Keywords :
mine waste, metallurgical residues, resource recovery, geophysical imaging, uncertainty
Abstract :
[en] Ancient metallurgical industries produced large amounts of residues which were typically
deposited in heaps or tailing ponds. They were derived from mineral processing and metallurgical treatments that were not as efficient as the extraction processes used nowadays. On one hand, metallurgical wastes could represent a potential source of pollution, being an environmental and sanitary threat even centuries after the end of industrial activities. On the other hand, these residues may still contain valuable ferrous materials, non-ferrous metals and other elements considered as critical raw materials. In this regard, remediation strategies can be improved by integrating the valorization of
metallurgical residues and potential resource recovery. To this purpose, it is crucial to have in-depth information about the composition of the metallurgical waste, and spatial information to identify and quantify volumes of these residues. Geophysical methods represent suitable non-invasive technologies for subsurface site characterization, imaging lateral and vertical variations in the physical properties of geological environments including anthropogenic deposits. Complemented with ground truth data from excavations, geophysical imagery can be quantitatively interpreted in terms of material(s) composition and zonation, volume(s) estimation, etc. In this contribution, we present the results of an integrated geophysical investigation carried out in a slag heap of the former iron and steel factory of Duferco, located in Belgium. First, we carried out a geophysical survey in the field with a 3D Electrical Resistivity Tomography (ERT) and Induced Polarization (IP) acquisition. Based on these results, we designed a targeted sampling, i.e., excavation and collection of samples at different locations and depths.
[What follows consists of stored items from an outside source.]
1. NF3 [P63mc]: ML-DFT-r2SCAN C12 5 GPa
2. Pd5HgP [P4/mmm]: ML-DFT-r2SCAN C12 159 GPa
3. SnMo2 [Immm]: ML-DFT-r2SCAN C12 125 GPa
4. Bi2Sr [I41/amd]: ML-r2SCAN+rVV10 C12 33 GPa
5. NiZn2 [Fd-3m]: ML-DFT-r2SCAN C12 111 GPa
6. RhCu32Ta7Hf40 [P4/m]: ML-DFT-r2SCAN C12 106 GPa
7. BaRhPdNb2 [P4/nmm]: ML-DFT-r2SCAN C12 73 GPa
8. TiPd2 [I4/mmm]: ML-DFT-r2SCAN C12 183 GPa
9. GeIn2S4 [P-3m1]: ML-r2SCAN+rVV10 C12 33 GPa
10. LiTi8 [Fmmm]: ML-DFT-r2SCAN C12 59 GPa
11. Zr2Se [P63/mmc]: ML-DFT-r2SCAN C12 83 GPa
12. Zn4Dy8Ba5O21 [Ama2]: ML-DFT-r2SCAN C12 82 GPa
13. CrSr2GeSbO8 [Pna21]: ML-DFT-r2SCAN C12 74 GPa
14. Mg2Pt2GeV [P4mm]: ML-DFT-r2SCAN C12 81 GPa
15. AlZn7Au2 [P-4m2]: ML-DFT-r2SCAN C12 81 GPa
16. ScTeAu [P-62m]: ML-DFT-r2SCAN C12 66 GPa
17. TbAsO4 [I41/a]: ML-DFT-r2SCAN C12 129 GPa
18. CaTi2O11Se2 [P-1]: ML-r2SCAN+rVV10 C12 42 GPa
19. Rh3Sr2Ra6O [R-3m]: ML-r2SCAN+rVV10 C12 18 GPa
20. Ca2Ag6Ba [P4/mmm]: ML-DFT-r2SCAN C12 30 GPa
21. CH3O3PGe [P21/c]: ML-r2SCAN+rVV10 C12 8 GPa
22. Au3YAs2 [C2/m]: ML-DFT-r2SCAN C12 77 GPa
23. Dy2OSeF2 [I41/a]: ML-r2SCAN+rVV10 C12 76 GPa
24. Ag3Ge2Te4S2 [Pbcm]: ML-r2SCAN+rVV10 C12 29 GPa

In the laboratory, we measured ERT and IP in the samples and compared them with elemental chemical analyses. We investigated correlations between the laboratory data and identified different types of slags or ‘categories’, i.e., slags richer in Fe, Ca and Si. Then we used a probabilistic approach to classify or predict the categories in the whole domain of field acquisition (where no samples are available). To this
aim we used the ERT and IP field data co-located with the samples and the elevation at which these samples were taken. Overall, the combination of geophysical measurements in the field, targeted sampling, geophysical measurements in the laboratory and correlations with chemical analyses, may be promising to quantify the metallic content or materials of interest with a discriminating geophysical signature.